Iraqi officials are negotiating with radical cleric Moqtada al-Sadr to end nine days of bloodshed in the holy city of Najaf. A British journalist wounded and kidnapped by unidentified gunmen is released but an Egyptian hostage has been beheaded. Despite the violence, Iraq's interim government is going ahead with a national conference on Sunday to help sort out the country's political future.
A spokesman for Shi'ite cleric Moqtada al-Sadr says the cleric's representatives are talking with the governor of Najaf about how to resolve the crisis.
He says there are some obstacles to ending the combat but he does not offer any details.
The spokesman says conditions for removing al-Sadr militia from the Imam Ali shrine and the holy city include withdrawing all U.S. forces from Najaf and putting religious authorities in charge of the city. Moqtada al-Sadr also is reported to be demanding amnesty for his Mahdi militia and participation in Iraq's political process.

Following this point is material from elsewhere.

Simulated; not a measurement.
{"formula": "La6Ga2ON", "space_group": "Fm-3m", "property": "optical response and colour of a metal", "method": {"name": "r²SCAN+rVV10", "program": "dft", "known_error": "In our tests on 21 metals, its reflectance near 633 nm missed the measured one by 4 percentage points in the median, but by 19 to 28 in copper, TiN and AuAl₂, and in an earlier test by 38 in VN."}, "notes": ["The spectrum is that of independent particles, without local fields or spin–orbit coupling. The free electrons' damping isn't calculated, but taken as 0.1 eV. The transitions between bands are smeared by 0.1 eV, and their lifetimes, which would smooth peaks and dips, are left out.", "A reflectance is a flat surface's at normal incidence, and the colour is that of its mirror reflection in daylight. They and ε are means over polarisations. The film is free-standing and has that mean ε, and the sunlight is AM1.5G. The sphere is far smaller than the wavelength, and a value for a range is a mean over photon energy. The dip is the lowest clear local minimum from 390 to 750 nm, and its place is only rough.", "r²SCAN+rVV10 misplaces the f levels of La, so the transitions from or to them are unreliable.", "The lowest plasmon is taken as the first energy at which ε₁ rises through zero with an ε₂ under 2, or under 5 if that zero is sharp. The strongest peak of energy loss can lie far higher. Over 8 eV ε₁ often grazes zero, so the plasmon can be many eV wide, and another zero could have counted. Its energy hasn't been tested against measurement."], "values": {"unscreened_plasma_energy_of_free_electrons_eV": 3.34, "lowest_plasmon_eV": 9.32, "interband_onset_eV": null, "reflectance_percent": {"450 nm": 58, "550 nm": 55, "633 nm": 63, "650 nm": 64}, "permittivity_at_633_nm": {"ε1": -8.7, "ε2": 19}, "dip_in_reflectance": {"wavelength_nm": 530, "reflectance_percent": 54}, "interband_ε2": {"0.5 eV": 12, "0.75 eV": 26, "1 eV": 28, "1.25 eV": 26, "1.5 eV": 37, "2 eV": 18, "3 eV": 6.5, "5 eV": 7.9}, "plasmonic_quality_−ε1/ε2_at_633_nm": 0.46, "colour_CIELAB": {"L*": 81, "a*": 5, "b*": 1, "C*": 5}, "sunlight_absorbed_by_an_opaque_piece_percent": 42, "daylight_through_a_10_nm_film_percent": 28, "absorption_of_a_small_sphere_in_water_um2_per_um3": {"400 to 700 nm": 24, "700 to 1350 nm": 4.1}, "mean_interband_ε2_from_800_to_2500_nm": 27}, "structure": {"cell": {"a": 10.031}, "sites": [["La", "24e", 0.2518, 0, 0], ["Ga", "8c", 0.25, 0.25, 0.25], ["O", "4a", 0, 0, 0], ["N", "4b", 0.5, 0.5, 0.5]], "relaxed_in": "r²SCAN+rVV10", "starting_structure": "a calculated one from the Alexandria database"}, "ground_state": {"method": "r²SCAN+rVV10", "program": "dft", "energy_above_hull_meV_per_atom": 0, "magnetic_order": "none"}, "notes_on_the_results": {"notes": ["The mean ε₁ first rises through zero at 0.59 eV, but with an ε₂ of 23 that is too damped to count as a plasmon. The lowest zero that is sharp, or has little loss, is the plasmon at 9.32 eV.", "Up to 8 eV, the mean ε₂ of the transitions between bands has local peaks of 37 at 1.5 eV, 9.0 at 4.4 eV and 3.8 at 6.7 eV. It is already over 1 at 0.3 eV, the lowest energy that is looked at, so no onset is given. A clear window, in which it stays under 1 just above the plasmon, is looked for only where the plasmon lies under 5 eV.", "Between 0.5 and 5 eV, a small sphere of it in water absorbs with its most prominent peak at 3.09 eV, where its cross-section for each volume is 50 μm² per μm³ and ε is −2.2 + 6.3i. By 5 eV that cross-section has risen further, to 67. The sphere's plasmon needs ε₁ near −3.5 and a small ε₂."]}, "run_times": {"this_property": ["r²SCAN+rVV10 single point with independent-particle optics (10 atoms, 6×6×6 k-mesh, 142 empty bands, k·p interpolation between the k-points): 27 min on 4 vCPUs (AMD EPYC)."]}}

The fighting appears to have eased while negotiations are underway.
Al-Sadr supporters were infuriated by reports the cleric had been wounded and chanted his name as they gathered for Friday prayers.
Thousands of al-Sadr supporters also held a protest rally in Baghdad where U.S. and Iraqi forces also have been battling the Mahdi militia.
In Washington U.S. Secretary of State Colin Powell supports the talks to end the violence. He says U.S. forces are committed to helping Iraq pacify the situation.
"We hope a solution will be found in the very near future. But there has to be a solution that ends this kind of outlaw activity on the part of the Mahdi Army and similar organizations," he said.
In other developments, a British journalist who was wounded and then abducted from his hotel in Basra has released. But a video on an Islamic website shows what it claims is the beheading of an Egyptian hostage.
And, Iraqi officials still expect to open a national conference on Sunday to select 100 members of an interim national assembly that will organize elections for a more permanent government.